It is possible. But it's also possible that it's not skewed, or even skewed the other way. It's as though someone should investigate this question before embarking on programs to shift the distribution to arbitrary places.
> It's as though someone should investigate this question before embarking on programs to shift the distribution to arbitrary places.
If the status quo is 90/10 or worse, I don't agree: 50/50 is the null hypothesis. The null hypothesis can certainly be disproven, but the amount of evidence needed to hold a belief that 50/50 is probably correct is much smaller than the amount of evidence needed to hold a belief that 90/10 is probably correct.

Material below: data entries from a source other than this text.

With SCAN, we obtain for tetragonal beryllium selenide [P42/mnm] (uniaxial ε_[001] = +2%, ε_⊥ = 0) a calculated minimum direct energy gap of 3.624 eV. As measured, unstrained BeSe (zincblende, F-43m) has a smallest direct gap of 5.5 eV (direct gap at zone centre).
Calculations on rhombohedral InAlN2 [R-3m] with mTASK yield a calculated minimum direct energy gap of 3.448 eV. Experimentally, Al0.5In0.5N (alloy, wurtzite, P63mc) has an optical gap of 2.56 eV (film, sputtered on sapphire, degenerate n-type 10^20-10^21 cm-3, Burstein-Moss shifted).
With RS-DDH, we obtain for tetragonal MgZn2O3 [I-4m2] (ε_biax = -2% in the (001) plane) a calculated minimum direct energy gap of 3.796 eV. Measurements on MgZn2O3 (alloy, P63mc) find a band gap of 3.99 eV (film, optical transmission).
With HSE12, we obtain for tetragonal LiBrF4 [I-4] a calculated minimum direct energy gap of 5.903 eV.
Calculations on CdSiN2 [I-42d] (-2.25% biaxial strain in the (001) plane) with PBE0 yield a calculated minimum direct energy gap of 4.451 eV.
Calculations on monoclinic Ga4Te3Se [Pm] ([100]–[010] shear strain: +3%) with GLLB-SC yield a calculated minimum direct energy gap of 1.056 eV.
With GGA-PBEsol, we obtain for tetragonal Na2AgPO4 [I-42m] a calculated minimum direct energy gap of 2.490 eV.
With DD-r2SCANH, we obtain for tetragonal MgZnS2 [I-42d] (at 1 GPa) a calculated minimum direct energy gap of 4.867 eV.
Calculations on tetragonal Li2LaAlO4 [I-42m] (ε_biax = +1.6% in the (110) plane) with HSE06 hybrid DFT yield a calculated minimum direct energy gap of 6.660 eV.
Calculations on orthorhombic Al2In2PAsSb2 [Fmm2] (under uniaxial strain of -2% in the [100] direction) with HSEsol yield a calculated minimum direct energy gap of 0.758 eV, a ΔE vs. the undeformed cell of 3.157 meV atom⁻¹ and a uniaxial stress σ (positive in tension) of -1.873 GPa.
With HSE06 hybrid DFT, we obtain for tetragonal Sc4InN5 [I4/m] a calculated minimum direct energy gap of 2.519 eV.
With DFT-LDA, we obtain for tetragonal Cu2ZnO4 [I41/amd] a calculated minimum direct energy gap of 0.504 eV.
With HSE06 hybrid DFT, we obtain for Ba2Ag2AsP [P-6m2] a calculated minimum direct energy gap of 0.803 eV, a reciprocal of the direction-averaged inverse hole effective mass of 0.116 m_0, a polycrystalline shear modulus in the Voigt-Reuss-Hill approximation of 33.49 GPa, a Hill-averaged Young's modulus of 82.34 GPa, an elastic stiffness coefficient c11 of 113.6 GPa and an elastic stiffness coefficient c12 of 34.07 GPa.
Calculations on orthorhombic Ga3AlP2Sb2 [Cmm2] (under uniaxial strain of +1.5% in the [001] direction) with GW (G0W0@HSE06) yield a calculated minimum direct energy gap of 1.069 eV.
Calculations on tetragonal BeZnSe2 [P-4m2] (under uniaxial strain of +1% in the [001] direction) with HSE06 hybrid DFT yield a calculated minimum direct energy gap of 3.478 eV.
With HSE03, we obtain for rhombohedral boron phosphide [R-3m] a calculated minimum direct energy gap of 3.131 eV. Measurements on BP (F-43m) find a smallest direct gap of 4.25 eV (film, photo- and electroreflectance).
Calculations on tetragonal GaAl4P5 [I-4] ((001) biaxial strain, ε_∥ = +1.6%, ε_⊥ = 0) with GGA-PBEsol yield a calculated minimum direct energy gap of 2.051 eV.
With DD-r2SCANH, we obtain for SrAl4O7 [C2/c] a calculated minimum direct energy gap of 7.747 eV. As measured, SrAl4O7 (C2/c) has an optical gap of 5.11 eV (powder, doped with 15% Dy3+, combustion synthesis, UV absorption).
Calculations on monoclinic Rb3BAs2 [C2/c] ([001]–[010] shear strain: +5.4%) with HSE06 hybrid DFT yield a calculated minimum direct energy gap of 2.382 eV.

I don't think the right approach is "We should let the status quo stay indefinitely until we've convinced ourself of what the right number is" - if we have evidence that the status quo is potentially right, that evidence should be plenteous and easy to gather.
(That said, I do agree that programs focused on improving "the pipeline" and getting more girls interested in STEM are misguided and it would be better to focus on removing the barriers that cause women already interested in STEM careers to leave. But that's a little bit of a different subject.)
I said that someone should investigate it. As in, actively. 50/50 is a null hypothesis. Another perfectly reasonable null hypothesis is the status quo.
For instance, do you know that the proportion of female software engineers is approximately the same as the proportion of females that pass the AP computer science exam in high school? This implies strongly that if there is some effect that's shifting the distribution against women, it happens before high school. That is to say, it has nothing to do with workplace culture or discriminatory hiring practices. Of course, that doesn't mean that those things aren't important - they are. But they likely aren't causing under-representation of women in CS.